The inclusion of 12 Years a Slave marks an important shift in the types of novels that are selected for teaching in schools. Now school administrators have a whole new area of literature to select from, and can add novels that the general student will have heard of outside of the school environment. So not only was 12 Years a Slave an important piece of literature, but it is an immensely popular one. Chances are that by September 2014, many of the students who will be studying the book will have already seen the film or at least will have heard about it. This may encourage more students to put more effort into reading assigned novels, and in turn cause some excitement in the classroom.
In an interview, director of 12 Years a Slave’s film adaptation, Steve McQueen, stated that this was something he had always dreamed of once he brought Solomon Northrop’s story into the public eye. McQueen stated that he wished to make Northrop’s story as familiar to the general public as Anne Frank’s, and incorporation into the schools was one huge step towards doing so.

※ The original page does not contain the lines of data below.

Computed values

Within GGA-PBEsol, the trigonal CaIr2O6(11-20) surface (P-31m) (5.2 Å slab) is found to have a density of states within about 0.2 eV of the Fermi level of 0.626 states/eV per atom and a largest spin moment on one atom of 0.000 μB.

Within r2SCAN meta-GGA, the orthorhombic Hf2N2Se(100) surface (Immm) (3.6 Å slab) is found to have a mean distance to the nearest neighbour of 2.080 Å, a distance between the film's outermost nuclei of 2.783 Å and a shortest distance between two atoms of 1.966 Å.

Computed values

HSE06+D3(BJ) run on Hf5Se6Te4 [Cm], sheet, 2 layers (remark: doubtful: this k-mesh is coarse for a metal) finished: IP = 5.16 eV
hybrid DFT (HSE06) run on orthorhombic Y2FeIr4P3 [C222], Co_Ir (site 2 of 3), 1-in-12 replacement finished: energy of substitution = 0.89 eV
EAM (force field) run on tetragonal TaCo8 [I4/mmm] finished: bulk elastic modulus = 187 GPa
HISS+SOC run on tetragonal TiPtAu [I4mm], (1 1 0) surface plane, d_slab = 4.7 Å finished: DOS within ~0.2 eV of E_F = 0.388 states/eV per atom
PET-OMAD-S+D3(BJ) (machine-learned potential) run on monoclinic Cu2CdGeS3Te [Cm] (remark: without LO-TO splitting) finished: highest phonon wavenumber at q = 0 (without LO–TO splitting) = 369 cm^-1
optB88-vdW run on Au4InSnSb2 [I4/mmm], (100) surface, 14.1 Å film finished: WF = 4.73 eV
HSE12s run on rhombohedral NiCu2Sn4 [R-3m] finished: DOS within ~0.4 eV of E_F = 0.316 states/eV per atom
r2SCAN+SOC run on trigonal Zr3Cr8Al [P3m1], Hf_Zr (next to 12 Cr and 4 Zr), 1-in-9 replacement finished: DOS within ~0.4 eV of E_F = 0.937 states/eV per atom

1. Heusler AlCo2Ta: PBEsol+DMFT maximum dynamically screened moment of a d shell in the paramagnetic state 0.474 Bohr magnetons, highest instantaneous on-site magnetic moment of the d electrons 1.449 Bohr magnetons
2. Ir7Co (space group Fm-3m), Mn substituting for Co, 1 in 4: PBEsol+DMFT maximum dynamically screened moment of a d shell in the paramagnetic state 2.452 Bohr magnetons, highest instantaneous on-site magnetic moment of the d electrons 3.040 Bohr magnetons
3. γ′-Ni3Al (space group Pm-3m), Rh substituting for Al, 1 in 8: PBEsol+DMFT maximum dynamically screened moment of a d shell in the paramagnetic state 0.236 Bohr magnetons, highest instantaneous on-site magnetic moment of the d electrons 1.250 Bohr magnetons
4. chromium nickel phosphide CrNiP (space group Pnma, #62), (010)-oriented surface, 5.2 Å thick film: PBEsol+DMFT (remark: not the ground state) maximum dynamically screened moment of a d shell in the paramagnetic state 3.705 Bohr magnetons, highest instantaneous on-site magnetic moment of the d electrons 3.898 Bohr magnetons
5. InO4V-V: PBEsol+DMFT maximum dynamically screened moment of a d shell in the paramagnetic state 0.000 Bohr magnetons, highest instantaneous on-site magnetic moment of the d electrons 1.455 Bohr magnetons
6. ordered CrHf0.5Zr0.5N2 (space group R3m, #160), W_Cr center (site 1 of 2), substituted fraction x = 1/8: PBEsol+DMFT maximum dynamically screened moment of a d shell in the paramagnetic state 2.587 Bohr magnetons, highest instantaneous on-site magnetic moment of the d electrons 2.861 Bohr magnetons
7. intermetallic Y2CoAl (space group P4/mmm, #123), Zn_Al center, substituted fraction x = 1/8: PBEsol+DMFT maximum dynamically screened moment of a d shell in the paramagnetic state 0.742 Bohr magnetons, highest instantaneous on-site magnetic moment of the d electrons 1.583 Bohr magnetons
8. Mn2Cr3AlSe8 (space group R-3m), neutral Mn vacancy, 28-atom cell: PBEsol+DMFT maximum dynamically screened moment of a d shell in the paramagnetic state 4.698 Bohr magnetons, highest instantaneous on-site magnetic moment of the d electrons 4.734 Bohr magnetons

He went on to say that ,by including 12 Years a Slave, it not only opens the world up to the horrors of America’s past, but it enlightens students to the injustices that are still occurring to this day and are happening all around the world.
Whether or not Northrop’s recounted life will reach the same level of fame as Anne Frank’s remains open for debate, but 12 Years a Slave will no doubt be a worthy addition to the school curriculum and will now be remembered and retold for decades to come.